We are held captive by deep mistrust of so many. We don’t trust the government. We don’t trust the police. We don’t trust pastors. We don’t trust our neighbors. We don’t trust the teachers in our schools or the coaches of our athletic teams. We don’t trust anybody. So we keep to ourselves and we don’t believe what they say and that keeps us shut up in a small place.

We are held captive, we’ve been kidnapped by despair in our lives. There’s nothing we can do to fix things. Things are not going to get better. We aren’t in control. We don’t know what to do. So we turn off the TV and close the books and we try to pretend its not there.

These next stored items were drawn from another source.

Calculated properties

With r2SCAN+D3(BJ), we obtain for an ultrathin sheet of WSSe in Pnnm, no. 58 (1 monolayer) a hole effective mass mh* harmonically averaged over directions of 0.409 m0.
First-principles data

Formula  Symmetry  Functional  Energy of mixing from MnRh2Al and MnRh2Si in the Fm-3m structure [meV/atom]
AlMn$_{2}$Rh$_{4}$Si  P4/mmm  SevenNet-0 (machine-learned potential)  3.204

DFT results

La2Zn2SbAsO2 [P2/m] was studied in DFT-HSE06, where its calculated band gap equals 1.26 eV.

Ag5Hg2In5(SO4)12 [P2/m] was studied in DFT-HSE06, where its calculated band gap equals 2.72 eV.

Tl2Ta4O11 [R-3c] was studied in DFT-HSE06, where its calculated band gap equals 3.19 eV.

Y3IrO6 [R-3] was studied in DFT-HSE06, where its calculated band gap equals 3.67 eV.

Simulation summary

| Compound | Symmetry | Case | Functional | Result |
|---|---|---|---|---|
| (010)-oriented W5Ag surface | Cmmm, #65 | 13.9 Å film | DFT-r2SCAN | average nearest-neighbor distance ⟨d_NN⟩ 2.683 Å; film thickness (nucleus to nucleus) 12.12 Å; separation of the closest pair of atoms 2.646 Å |
| NbGaF6 | R-3, #148 | substitutional Zr impurity at the Nb site, 1 in 4 | DFT-HSE06 | largest atomic spin magnetic moment 0.193 μB |
| TaWS3Te | Cm, #8 | - | optB88-vdW | near-Fermi-level density of states (DOS, window half-width ≈ 0.2 eV) 0.543 states/eV per atom |
| TaW | P-1, #2 | neutral vacancy on the W sublattice (site 4 of 4), 32-atom cell | DFT-r2SCAN | average nearest-neighbor outward relaxation at the defect site -0.020 Å; maximum host-atom displacement 0.084 Å |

Computed values

1. clean Si(111)-2×2 with adatoms, band of the Si-Si stretch of SiH2 bonded to C and Si (mixed with the motion of the slab's own bonds; one mode per cell) at the reacting site after the step SiH3CH3(g) → SiH2CH3* + H* (at an adatom and the nearest rest atom (bare Si and bare Si)), 1.5 nm² cell: rev-vdW-DF2 (remark: the product may have lower forms) harmonic frequency 436 cm-1
2. alpha-cristobalite SiO₂ (101) surface carrying 4.9 × 10¹⁴ single silanols/cm², band of the Si-I stretch of I bonded to Si (mixed with the skeletal bend at SiH2 bonded to I and O; one mode per cell) at the reacting site before the step O-SiH2I* + H2O → O-SiH2(OH)* + HI (earlier: SiH2I2 binds at O-H and loses I as HI), 1.6 nm² cell: DFT (PBEsol) (remark: such values missed their lab check in r2SCAN+rVV10; less sure, as it couples to atoms that were held) harmonic frequency 348 cm-1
First-principles data

We ran HSE on an O vacancy near the interface of the (001) face of monoclinic HfO2 on amorphous SiO2 (2-coordinated site (all Si) in amorphous SiO2, 1.9 Å away from interface 2) (remark: one site in one model; shallow levels aren't counted; a nearby site is lower; a lower state of another sort isn't counted) and found that its stable charge with the Fermi level at the VBM of monoclinic HfO2 is 2 e and its stable charge with the Fermi level at the CBM of monoclinic HfO2 is 0.00 e.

Computed values

According to HSE06 hybrid DFT, Y3HgInCl12 [C2/m] has a theoretical smallest direct gap of 1.03 eV.

At the HSE06 hybrid DFT level, BiHg2F5 [Pmc21] shows a theoretical smallest direct gap of 3.65 eV.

But there is somebody whose perfect love casts our our fear. Jesus, who’s perfect love is seen on the cross. That’s what love is, that he would give his life for us.

There is somebody you can trust. Jesus is the faithful one. When he says, “I am going to die and come back to life again,” he does it. He keeps his word. He is somebody we can trust.

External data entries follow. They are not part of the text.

According to GGA-PBEsol, TiMoGeSi₃(100) surface in #5 (4.1 Å thick film) has a density of states within about 0.2 eV of the Fermi level of 0.508 states/eV per atom.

{"compound": "ZrSi2", "space_group": "Cmcm", "system": "hydrogen hopping between interstitial positions, at the highest saddle for diffusion in three dimensions, H next to 2 Si and 2 Zr", "method": "r2SCAN", "lower H vibrational frequency ħω normal to the jump path in a rigid host lattice [meV]": 138, "upper local-mode energy ħω_⊥ of hydrogen transverse to the path (frozen host) [meV]": 194}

Computed values

indium antimonide (InSb) (Cmcm)
functional: r2SCAN
cell volume per atom: 29 Å^3/atom
measured: InSb (F-43m): volume 34.12 Å³/atom (diffraction)

Al3Te2 (R-3m)
functional: MACE-MPA-0 (machine-learned potential)
cell volume per atom: 24 Å^3/atom

Rb$_{2}$TeCl$_{4}$Br$_{2}$ (I4/mmm)
functional: PET-MAD-S 1.6 (machine-learned potential)
cell volume per atom: 32 Å^3/atom

scandium iron carbide (ScFeC$_{2}$) (Amm2)
functional: HSE03
remark: doubtful
cell volume per atom: 11 Å^3/atom

Sc$_{5}$Ag$_{4}$In intermetallic (P4/mmm)
functional: r2SCAN-L
cell volume per atom: 21 Å^3/atom

copper indium germanide (Cu$_{9}$In$_{2}$Ge) (P4/mmm)
functional: r2SCAN+SOC
cell volume per atom: 13 Å^3/atom

KCN$_{5}$O$_{2}$ (Cc), biaxially strained by -1.5% in the (001) plane
functional: PET-MAD-S 1.6 (machine-learned potential)
cell volume per atom: 14 Å^3/atom

Re$_{5}$FeCo$_{4}$ intermetallic (P4/mmm)
functional: SevenNet-l3i5 (machine-learned potential)
cell volume per atom: 13 Å^3/atom

Cs2NaLi2Br5 (P1), +1.5% uniaxial strain along [100]
functional: PBEsol
remark: doubtful: the cell's symmetry or starting geometry may have kept it from a lower structure
cell volume per atom: 33 Å^3/atom

Sr$_{4}$ZnCdSi$_{4}$O$_{2}$S$_{12}$ (P$\bar{4}$)
functional: r2SCAN
cell volume per atom: 23 Å^3/atom

HgZnSeTe (Pmn2$_{1}$), -0.5% [100] uniaxial strain
functional: r2SCAN
cell volume per atom: 29 Å^3/atom

TiMnCoGa intermetallic (F$\bar{4}$3m)
functional: LDA
cell volume per atom: 12 Å^3/atom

DFT results

rhombohedral ZnBe$_{3}$Mo$_{4}$N$_{8}$ (R3m)
functional: DFT-r2SCAN
volume: 9 Å³ per atom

AgAlTiSe4 in I-4 was studied in PET-OMAD-S (machine-learned potential), where its bulk modulus K equals 27 GPa.
TiSn4 in Cmmm was studied in rVV10, where its bulk modulus K equals 59 GPa.
La3Mn2O7 in I4/mmm was studied in PBEsol (remark: doubtful), where its bulk modulus K equals 166 GPa.
Within PBEsol, YLaAl4 in F-43m is found to have a bulk modulus K of 76 GPa.
Within MACE-MPA-0 (machine-learned potential), NbCu2 in I4/mmm (on the lattice of MoCu2) is found to have a bulk modulus K of 181 GPa.
NiAg in Pmma was studied in PBEsol, where its bulk modulus K equals 159 GPa.
Within r2SCAN, Ba2RuZnO6 in I4/mmm (cell parameters taken from Sr2RuZnO6) is found to have a bulk modulus K of 196 GPa.
Within LDA, TiRuRhAl in F-43m is found to have a bulk modulus K of 242 GPa.
Co2ZrSi2 in I4/mmm was studied in PBEsol, where its bulk modulus K equals 201 GPa.
Within MACE-MPA-0 (machine-learned potential), Zr3PbC in Cmcm is found to have a bulk modulus K of 128 GPa.
Sr3Li2Fe2O5Se2 in I4/mmm was studied in PET-OMat-S (machine-learned potential), where its bulk modulus K equals 74 GPa.
Within WC, V2Cu in Fmmm is found to have a bulk modulus K of 185 GPa.
TiZnAl in P63/mmc was studied in PBEsol, where its bulk modulus K equals 119 GPa.
Within PBEsol, HfAu4Ag in C2/m is found to have a bulk modulus K of 154 GPa.
SnGe8C in R3m was studied in MACE-MPA-0 (machine-learned potential), where its bulk modulus K equals 62 GPa.
Within PET-OMat-S (machine-learned potential), ZrRhPdAg in Pmmm is found to have a bulk modulus K of 161 GPa.
Within HSEsol, Cr6GaP in Pm-3 is found to have a bulk modulus K of 295 GPa.
Within r2SCAN, ordered Cs0.5K0.5GeAs in P3m1 is found to have a bulk modulus K of 34 GPa.
Sn4PbMgSe6 in C2/m was studied in MACE-MPA-0 (machine-learned potential), where its bulk modulus K equals 39 GPa.
CaBi2O4 in Fd-3m was studied in r2SCAN, where its bulk modulus K equals 106 GPa.
UMo4Al8 in I4/mmm was studied in MACE-MPA-0 (machine-learned potential), where its bulk modulus K equals 120 GPa.
Within r2SCAN, MnPd2 in Cmcm (remark: not the ground state) is found to have a bulk modulus K of 149 GPa.
Within r2SCAN, Ba5Bi2OS in P4/mmm is found to have a bulk modulus K of 36 GPa.
Within PBEsol, Na2AlGaS4 in C2 is found to have a bulk modulus K of 30 GPa.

Calculated properties

formula, case, method, "distance from the Mo atom to its nearest neighbour, B (charge +2) [Å]", "distance from the Mo atom to its nearest neighbour, B (charge +1) [Å]", "distance from the Mo atom to its nearest neighbour, B (charge 0) [Å]"
cubic BP, Mo interstitial defect, HSE, 2.05, 2.02, 2.06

Calculated properties

InGa2Te3 in C2/m was studied in r2SCAN+rVV10, where its calculated band gap equals 1.25 eV.
Within GGA-PBEsol, Pt2Sc5Sb in No. 140 is found to have a shear modulus of 25 GPa and a Young's modulus of 69 GPa.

{"formula": "gaseous BrCl⁺", "case": "doublet, cation of: bromine monochloride", "xc": "ωB97X-D3(BJ)", "Hirshfeld charge on the Br atom [e]": 0.62, "Hirshfeld charge on the Cl atom [e]": 0.38, "Hirshfeld spin population on the Br atom": 0.61, "Hirshfeld spin population on the Cl atom": 0.39}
First-principles data

We ran r2SCAN+rVV10 shifted to the HSE06 gap on SnBr2 (tin bromide) (space group Pnma, #62) and found that its refractive index in the long-wavelength limit is 2.38, its ε_∞ is 5.65, its index of refraction at 589 nm is 2.53, its long-wavelength birefringence is 0.102, its birefringence value (Δn) at λ = 589 nm is 0.123 and its Abbe number (ν_d) is 11.
When AgTeAt (space group C2/m) is calculated with r2SCAN+rVV10 shifted to the HSE06 gap, the refractive index in the long-wavelength limit is 3.87, the ε_∞ is 15.0, the index of refraction at 589 nm is 3.91, the long-wavelength birefringence is 1.831, the birefringence value (Δn) at λ = 589 nm is 2.402 and the photon energy hν at the 1 per micron onset of direct absorption is 0.75 eV.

Q: What does HSE06 hybrid DFT give for Au4K4Se7S in Imm2, No. 44?
A: The energy of mixing from KAuSe2 and KAuS2 in the P4/mbm structure is 2.220 meV/atom.

Task: estimate the HSE06 hybrid DFT result for AuKSeS in I4/m, No. 87.
Answer: energy of mixing from KAuSe2 and KAuS2 in the P4/mbm structure 4.261 meV/atom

Calculations on VRuPt2 (space group P4/mmm, No. 123) with r²SCAN (remark: doubtful) yield a DOS within ~0.4 eV of EF of 0.784 states/eV per atom, a near-EF spin polarization of 33.98 % and a maximum spin magnetic moment on a single atom of 1.164 μ_B.

Calculations on Sr3Ag2Sn2P4 (space group P-3m1) (on the lattice of Sr3Ag2Zn2P4) with HSE06 yield a DOS within ~0.4 eV of EF of 0.102 states/eV per atom.

Calculations on Y6Pd2LiZn3 (space group I4mm, No. 107) with BLYP yield a DOS within ~0.4 eV of EF of 0.767 states/eV per atom.

With HSE03, we obtain for LaHgHfAs3 (space group P21/m) a DOS within ~0.4 eV of EF of 0.204 states/eV per atom.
First-principles data

tetragonal ordered Ga₀.₂Al₀.₈P (I4̄), (100) facet, thickness t = 13.0 Å; HSE06@PBE; theoretical band gap E_g: 1.4 eV
monoclinic Ga₆P₅As (C2), (100) facet, thickness t = 17.6 Å; HSE06@PBE; electron affinity χ: 3.9 eV
B2NP (R3m), neutral B vacancy (next to 3 N and 1 P), 28-atom cell, from the pure elements; LDA; energy of formation: 0.8 eV
tetragonal Fe₃Ni₂ (P4/mmm); r²SCAN; density of states within about 0.4 eV of the Fermi energy: 0.629 states/eV per atom; electron spin polarization in an energy window around E_F: -58.95 %; largest local magnetic moment (spin contribution): 2.911 μ_B [experiment: Fe0.6Ni0.4 (alloy, Fm-3m): ordered moment = 2.44 μB (polycrystal, for Fe, 298 K, disordered, neutron scattering)]
trigonal TaSiC₂ (P3m1), substitutional titanium on the tantalum site (Ti_Ta) (site 1 of 2), at a (0001) biaxial strain of +1.5% (ordered structure's axes), site fraction 1/8; PET-OMat-S (machine-learned potential); substitution energy: -0.7 eV
Ag₃In, film, in (111) orientation,, approximately 10 Å thick; GGA-PBE; electron work function: 4.3 eV
alpha-Si₃N₄; PBE+D3(BJ); theoretical maximum bandgap in the neighbourhood of the Fermi energy: 4.694 eV; theoretical HOMO-LUMO energy gap ΔE_HL: 4.694 eV [experiment: optical gap = 5.6 eV (powder, diffuse reflectance edge)]
orthorhombic Cd₂SnO₄; GGA-PBEsol; unit-cell edge length a: 5.589 Å; b: 9.953 Å; length of lattice vector c: 3.207 Å; D_calc: 7.586 g/cc; mean nearest-neighbour distance: 2.136 Å; shortest interatomic distance: 2.063 Å [experiment: a = 5.546, b = 9.888, c = 3.193 Å (diffraction, on the paper's own axes)]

Jesus doesn’t let us sit there in despair. He gives us hope. There is a resurrection. There is much more to this life than what we see going on around us. God has so much more in store for you. Despair gives way to hope because of that one, Jesus Christ, who ransoms us with his own life to buy us that freedom to live and have hope and to trust and to enjoy the blessings God has given us.

Number two, Jesus has words of life. Sometimes he’s the only one who speaks of life. All we seem to hear about is death. All we see on the news is the latest shooting, or the latest explosion, or the latest disaster that has taken countless lives. Sometimes all we can think about is those who have died and left us behind. Sometimes we get to the point where we’re thinking about our own lives and what that is going to be like.

But Jesus is the one who doesn’t come to us to speak about death but life. He says, “There is somebody in this world who want to kill, steal, and destroy you. But I have come that you may have life, and have it abundantly.” Jesus says, “I am the resurrection and the life. If you believe in me you’re going to live even if you die and if you live and believe in me, it’s as if you’re never going to die at all.” Jesus comes with words of life from the one who can give life to the dead. He comes back to life after his awful death on the cross to show us that his words are words of life.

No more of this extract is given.